* WORK REQUEST: Copy the material below exactly, but only from the line with "[PBEsol0] Al1 Cd1" onward, the final line included.
++++ ENTRIES SUPPLIED ++++
Simulation summary

We ran r2SCAN+D3(BJ) on Li2IrI2Br4 [C2/m, #12] and found that its mean distance from Br to its 3 nearest neighbours is 2.608 Å and its mean distance from I to its 3 nearest neighbours is 2.829 Å.
We ran PET-OMat-S+D3(BJ) (machine-learned potential) on Li3TaNb2Co3Al3 [Imm2, #44] and found that its energy of formation is -0.39 eV per atom.
When the (001) face of TiCoGa2 [Cmcm, #63] (film 6.2 angstroms in thickness) is calculated with r2SCAN, the surface energy is 1.96 J/m².
We ran r2SCAN on a (100)-cut slab of SrMnRhGe2 (t ≈ 8 Å, outermost Mn atoms replaced with Cu) (remark: doubtful) and found that its work function is 3.86 eV.
When the (110) surface of HfPd2Ag [P4/mmm] (4.8 Å film) is calculated with PBEsol, the work function is 4.35 eV.
We ran r2SCAN+rVV10 on neutral He in an interstitial position in Cu2InO4 [I41/a, #88] (supercell size: 28 atoms) (remark: doubtful: the smearing may have much effect on the result) and found that its net spin moment of the cell is 3.967 μB.
When Ag-site Mg (4-fold site) in Ba2Ag3GaAl4 [P-4m2, #115] (8.33% Mg doping) is calculated with r2SCAN, the density of states within about 0.4 eV of the Fermi level is 0.521 states/eV per atom.
When InBiS2 [P21/m] is calculated with HSE06, the calculated band gap is 0.00 eV.
We ran HSE06 on a neutral vacant W site in WMo2Ru5 [Fmm2, #42] (supercell size: 32 atoms) and found that its density of states within about 0.4 eV of the Fermi level is 0.696 states/eV per atom.
When a neutral vacant N site (site 4 of 5) in Hf8CN7 [P2/m, #10] (supercell size: 32 atoms) is calculated with OFR2, the density of states within about 0.4 eV of the Fermi level is 0.255 states/eV per atom.
We ran HSE06 on the (001) face of YPd2Ga [Pnma, #62] (film 8.3 angstroms in thickness) and found that its work function is 3.70 eV.
When the (001) surface of InGa2AlS6 [C2/c] (12.4 Å film) is calculated with r2SCAN+SOC, the surface energy is 0.49 J/m².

First-principles data

## RuCp2 adsorbed on amorphous SiO2 with 4.1 F per nm², molecularly adsorbed at 0.69 per nm²
r2SCAN+rVV10 results
remark: one small patch, and a learned potential made the glass; the surface is metastable, as it has a lower form
slab deformation energy: 0.01 eV
adsorbate distortion energy: 0.01 eV
ΔE_int of the deformed adsorbate and slab: -0.62 eV
adsorption energy contribution from nonlocal vdW correlation: -0.48 eV

## benzaldehyde adsorbed on hydroxylated monoclinic HfO2(-111), with 2.3 terminal OH and 2.3 bridging OH per nm², molecularly adsorbed at 0.76 per nm²
r2SCAN+rVV10 results
slab deformation energy: 0.25 eV
adsorbate distortion energy: 0.06 eV
ΔE_int of the deformed adsorbate and slab: -1.78 eV
adsorption energy contribution from nonlocal vdW correlation: -0.49 eV

## SiMe3Cl adsorbed on bare monoclinic ZrO2(-111), molecularly adsorbed at 0.75 per nm²
r2SCAN+rVV10 results
remark: at best metastable, as a reacted form is lower in r2SCAN+rVV10
slab deformation energy: 0.13 eV
adsorbate distortion energy: 0.06 eV
ΔE_int of the deformed adsorbate and slab: -1.03 eV
adsorption energy contribution from nonlocal vdW correlation: -0.41 eV

## SnMe(NMe2)3 adsorbed on bare Cu(111), coverage 0.67 per nm², intact
r2SCAN+rVV10 results
remark: at best metastable, as a reacted form is lower in r2SCAN+rVV10
slab deformation energy: 0.42 eV
adsorbate distortion energy: 2.44 eV
ΔE_int of the deformed adsorbate and slab: -5.38 eV
adsorption energy contribution from nonlocal vdW correlation: -1.11 eV

## H2Se on OH/H-terminated Si(100)-(2×1), one of each per dimer, with the OH groups all on one side of the dimer row, molecularly adsorbed at 0.85 per nm²
r2SCAN+rVV10 results
slab deformation energy: 0.06 eV
adsorbate distortion energy: 0.00 eV
ΔE_int of the deformed adsorbate and slab: -0.45 eV
adsorption energy contribution from nonlocal vdW correlation: -0.12 eV
change in vibrational zero-point energy (ZPE) due to adsorption: 0.05 eV
highest-frequency harmonic mode of the adsorbate: 2418 cm⁻¹

## H2 on clean anatase TiO2(101), molecularly adsorbed at 0.86 per nm²
r2SCAN+rVV10 results
slab deformation energy: 0.01 eV
adsorbate distortion energy: 0.00 eV
ΔE_int of the deformed adsorbate and slab: -0.17 eV
adsorption energy contribution from nonlocal vdW correlation: -0.05 eV
change in vibrational zero-point energy (ZPE) due to adsorption: 0.09 eV
highest-frequency harmonic mode of the adsorbate: 4319 cm⁻¹

## SiF4 adsorbed on amorphous Al2O3 with 7.2 F per nm², coverage 0.90 per nm², intact
r2SCAN+rVV10 results
remark: one small patch, and a learned potential made the glass; the surface is metastable, as it has a lower form; at best metastable, as a reacted form is lower in r2SCAN+rVV10; a bond of the surface opens
slab deformation energy: 6.55 eV
adsorbate distortion energy: 5.38 eV
ΔE_int of the deformed adsorbate and slab: -13.05 eV
adsorption energy contribution from nonlocal vdW correlation: -0.26 eV
change in vibrational zero-point energy (ZPE) due to adsorption: 0.05 eV
highest-frequency harmonic mode of the adsorbate: 1138 cm⁻¹

## TiI4/Ge(100)-p(2×2), clean surface with buckled dimers, molecularly adsorbed at 0.78 per nm²
r2SCAN+rVV10 results
remark: the gap nearly closes, so it's sensitive to the cell and method
slab deformation energy: 0.75 eV
adsorbate distortion energy: 1.55 eV
ΔE_int of the deformed adsorbate and slab: -4.35 eV
adsorption energy contribution from nonlocal vdW correlation: -0.59 eV
change in vibrational zero-point energy (ZPE) due to adsorption: 0.00 eV
highest-frequency harmonic mode of the adsorbate: 310 cm⁻¹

First-principles data

Compound & Functional & Remark & Result \\
\hline
PbF$_2$(111) (Fm$\bar{3}$m)/InP(111)B (F$\bar{4}$3m) junction, lattice match 2 & r2SCAN+rVV10 & - & W$_{sep}$ 0.497 J/m2; shortest interatomic distance across the interface 2.26 angstrom; interfacial dipole -0.445 eV \\
Pd(100) (Fm$\bar{3}$m)/TaN(10$\bar{1}$0) (P$\bar{6}$m2) junction & r2SCAN+rVV10 & - & W$_{sep}$ 2.61 J/m2; shortest interatomic distance across the interface 2.04 angstrom; contact potential -0.249 eV \\
Im-3m Fe(110) on Fm-3m Li2O(111) & r2SCAN+rVV10 & this method failed a lab check: work of separation & W$_{sep}$ 0.646 J/m2 \\
VN(100) (Fm$\bar{3}$m)/WB$_2$(10$\bar{1}$2) (P6$_3$/mmc) junction & r2SCAN+rVV10 & - & W$_{sep}$ 2.87 J/m2; shortest interatomic distance across the interface 1.95 angstrom; contact potential -1.16 eV \\
Ag(111) on CaSnO3(001) (orthorhombic perovskite structure) & r2SCAN+rVV10 & this method failed a lab check: a work of adhesion's change between two substrates & W$_{sep}$ 1.00 J/m2; W$_{ad}$ (capped at 2γ_metal) 1.00 J/m2; wetting angle 101 degrees \\
PdCoO$_2$(01$\bar{1}$5) (R$\bar{3}$m)/NdTe(100) (Fm$\bar{3}$m) junction & r2SCAN+rVV10 & - & W$_{sep}$ 2.45 J/m2; shortest interatomic distance across the interface 2.20 angstrom; contact potential 2.66 eV \\
Ba$_4$Ta$_2$O$_9$(0001) (P6$_3$/m)/Ba$_5$Ta$_4$O$_{15}$(0001) (P$\bar{3}$m1) junction & r2SCAN+rVV10 & - & W$_{sep}$ 1.16 J/m2; shortest interatomic distance across the interface 2.53 angstrom; interfacial dipole -1.78 eV \\
I4/mcm Cr5B3(101) on I-42d ZnSnP2(100) & r2SCAN+rVV10 & this method failed a lab check: work of separation & W$_{sep}$ 3.03 J/m2 \\
Fm-3m KBr(100) on C2/m SrBi2O4(100) & r2SCAN+rVV10 & - & W$_{sep}$ 0.208 J/m2; shortest interatomic distance across the interface 3.10 angstrom; interfacial dipole -0.0493 eV \\
P42/mnm TiO2(101) on R-3m CdCN2(01-12), fit 2 & r2SCAN+rVV10 & - & W$_{sep}$ 0.796 J/m2; shortest interatomic distance across the interface 2.15 angstrom; interfacial dipole 0.887 eV \\
CoSi$_2$(111) (Fm$\bar{3}$m)/BN(0001) (P6$_3$/mmc) junction & r2SCAN+rVV10 & this method failed a lab check: work of separation & W$_{sep}$ 0.372 J/m2 \\
Fm-3m Ag(110) on Fm-3m PbF2(111), fit 2 & r2SCAN+rVV10 & this method failed a lab check: work of separation & W$_{sep}$ 0.563 J/m2 \\
Pm-3m PrCd(110) on Pm-3m TiRe(110) & r2SCAN+rVV10 & - & W$_{sep}$ 3.05 J/m2; shortest interatomic distance across the interface 2.87 angstrom; contact potential -1.17 eV \\
TiO$_2$(100) (P4$_2$/mnm)/Zn$_2$V$_2$O$_7$(110) (C2/m) junction, lattice match 2 & r2SCAN+rVV10 & - & W$_{sep}$ 0.904 J/m2; shortest interatomic distance across the interface 1.88 angstrom; interfacial dipole 0.118 eV \\
Na$_2$S(110) (Fm$\bar{3}$m)/InSb(110) (F$\bar{4}$3m) junction & r2SCAN+rVV10 & - & W$_{sep}$ 0.809 J/m2; shortest interatomic distance across the interface 2.67 angstrom; interfacial dipole -1.57 eV \\
LiF(100) (Fm$\bar{3}$m)/BaTiO$_3$(100) (Amm2) junction & r2SCAN+rVV10 & - & W$_{sep}$ 1.39 J/m2; shortest interatomic distance across the interface 2.09 angstrom; interfacial dipole -0.724 eV \\
Ti$_2$O(0001) (P$\bar{3}$m1)/C(0001) (P6$_3$/mmc) junction & r2SCAN+rVV10 & - & W$_{sep}$ 2.19 J/m2; shortest interatomic distance across the interface 2.20 angstrom; contact potential 0.386 eV \\
BiGaO$_3$(001) (Pcca)/ZrO$_2$(100) (P4$_2$/nmc) junction & r2SCAN+rVV10 & - & W$_{sep}$ 1.28 J/m2; shortest interatomic distance across the interface 2.09 angstrom; interfacial dipole 0.495 eV \\
BaSnO$_3$(100) (Pm$\bar{3}$m)/MgSb$_2$O$_6$(100) (P4$_2$/mnm) junction & r2SCAN+rVV10 & - & W$_{sep}$ 1.57 J/m2; shortest interatomic distance across the interface 1.90 angstrom; interfacial dipole -2.16 eV \\
MoB(001) (I4$_1$/amd)/HfSi$_2$(010) (Cmcm) junction & r2SCAN+rVV10 & - & W$_{sep}$ 3.77 J/m2; shortest interatomic distance across the interface 2.00 angstrom; contact potential 0.444 eV \\
BaSnO$_3$(100) (Pm$\bar{3}$m)/InP(100) (F$\bar{4}$3m) junction, lattice match 2 & r2SCAN+rVV10 & - & W$_{sep}$ 1.48 J/m2; shortest interatomic distance across the interface 2.16 angstrom; interfacial dipole -0.238 eV \\
MgI$_2$(0001) (P$\bar{3}$m1)/AlF$_3$(01$\bar{1}$2) (R$\bar{3}$c) junction & r2SCAN+rVV10 & - & W$_{sep}$ 0.161 J/m2; shortest interatomic distance across the interface 3.20 angstrom; interfacial dipole -0.0681 eV \\
V(110) (Im$\bar{3}$m)/WC(10$\bar{1}$0) (P$\bar{6}$m2) junction & r2SCAN+rVV10 & - & W$_{sep}$ 7.07 J/m2; shortest interatomic distance across the interface 1.87 angstrom; contact potential -0.473 eV \\
GeSe(001) (Pnma)/HfPdSn(110) (F$\bar{4}$3m) junction & r2SCAN+rVV10 & - & W$_{sep}$ 1.66 J/m2; shortest interatomic distance across the interface 2.48 angstrom; interfacial dipole 0.0291 eV \\
Li$_2$S(110) (Fm$\bar{3}$m)/ZrOS(110) (P2$_1$3) junction & r2SCAN+rVV10 & - & W$_{sep}$ 1.31 J/m2; shortest interatomic distance across the interface 1.91 angstrom; interfacial dipole -0.993 eV \\
Au(100) (Fm$\bar{3}$m)/NaYS$_2$(10$\bar{1}$4) (R$\bar{3}$m) junction, lattice match 2 & r2SCAN+rVV10 & this method failed a lab check: work of separation & W$_{sep}$ 0.937 J/m2 \\
LiF(100) (Fm$\bar{3}$m)/TaBO$_4$(110) (I4$_1$/amd) junction & r2SCAN+rVV10 & - & W$_{sep}$ 0.548 J/m2; shortest interatomic distance across the interface 1.92 angstrom; interfacial dipole -1.98 eV \\
Fm-3m RbF(100) on Pm-3m ScF3(100) & r2SCAN+rVV10 & - & W$_{sep}$ 0.872 J/m2; shortest interatomic distance across the interface 1.94 angstrom; interfacial dipole -2.13 eV \\
HgF$_2$(111) (Fm$\bar{3}$m)/InVO$_4$(010) (Cmcm) junction, lattice match 2 & r2SCAN+rVV10 & - & W$_{sep}$ 1.38 J/m2; shortest interatomic distance across the interface 2.05 angstrom; interfacial dipole -1.45 eV \\
Cu(110) (Fm$\bar{3}$m)/AlGaN$_2$(100) (Pmc2$_1$) [wurtzite (11-20)] junction, lattice match 3 & r2SCAN+rVV10 & this method failed a lab check: work of separation & W$_{sep}$ 1.90 J/m2 \\
Bi$_2$MoO$_6$(120) (Pca2$_1$)/Ca$_2$GeO$_4$(100) (Pnma) junction & r2SCAN+rVV10 & - & W$_{sep}$ 0.918 J/m2; shortest interatomic distance across the interface 2.13 angstrom; interfacial dipole 2.22 eV \\
Si$_3$N$_4$(0001) (P6$_3$/m)/GaP(111)B (F$\bar{4}$3m) junction & r2SCAN+rVV10 & - & W$_{sep}$ 2.41 J/m2; shortest interatomic distance across the interface 2.02 angstrom; interfacial dipole 0.612 eV \\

[DFT (PBEsol)] F8 In1 Pt2 [C2/m, No. 12], +1% (010) biaxial strain: calculated band gap = 0.00 eV
[mBJ] SrTaNO2 [P4mm]: calculated band gap = 2.71 eV [observed: SrTaNO2 (tetragonal perovskite, I4/mcm): band gap = 2.1 eV (powder, diffuse reflectance)]
[B3LYP] Al2NP [Pmc21], -3% uniaxial strain along [010]: calculated band gap = 2.19 eV
[GW (G0W0@r2SCAN)] Al2 S6 Sr3 [I4/mmm, No. 139]: calculated band gap = 1.25 eV
[PBEsol0] Al1 Cd1 Sb1 Se1 [R3m, No. 160]: calculated band gap = 1.73 eV
[r2SCAN meta-GGA] BaIrRhC2 [I-4m2]: calculated band gap = 0.00 eV
[HSE06 hybrid DFT] Cu3In2 [P-3m1]: calculated band gap = 0.00 eV
[r2SCAN+D3(BJ)-ATM] S3 Si1 Zn1 [R-3, No. 148]: calculated band gap = 2.12 eV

DFT results

Q: What does PBE give for L10 NiZn (P4/mmm, no. 123)?
A: The mean atomic volume is 12.1 A^3/atom.
In the lab, it shows a volume of 12.19 Å³/atom (diffraction).

Q: What does r2SCAN give for monoclinic ordered NbAs0.25P0.75 (Cm, no. 8)?
A: The a is 12.01 Å, the lattice parameter b is 3.352 Å, the unit cell dimension c is 6.763 Å, the D_calc is 6.859 g/cc, the ⟨dNN⟩ is 2.548 Å and the conventional unit cell angle β is 106.3 degrees.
++++
* WRITTEN RESPONSE:
[PBEsol0] Al1 Cd1 Sb1 Se1 [R3m, No. 160]: calculated band gap = 1.73 eV
[r2SCAN meta-GGA] BaIrRhC2 [I-4m2]: calculated band gap = 0.00 eV
[HSE06 hybrid DFT] Cu3In2 [P-3m1]: calculated band gap = 0.00 eV
[r2SCAN+D3(BJ)-ATM] S3 Si1 Zn1 [R-3, No. 148]: calculated band gap = 2.12 eV

DFT results

Q: What does PBE give for L10 NiZn (P4/mmm, no. 123)?
A: The mean atomic volume is 12.1 A^3/atom.
In the lab, it shows a volume of 12.19 Å³/atom (diffraction).

Q: What does r2SCAN give for monoclinic ordered NbAs0.25P0.75 (Cm, no. 8)?
A: The a is 12.01 Å, the lattice parameter b is 3.352 Å, the unit cell dimension c is 6.763 Å, the D_calc is 6.859 g/cc, the ⟨dNN⟩ is 2.548 Å and the conventional unit cell angle β is 106.3 degrees.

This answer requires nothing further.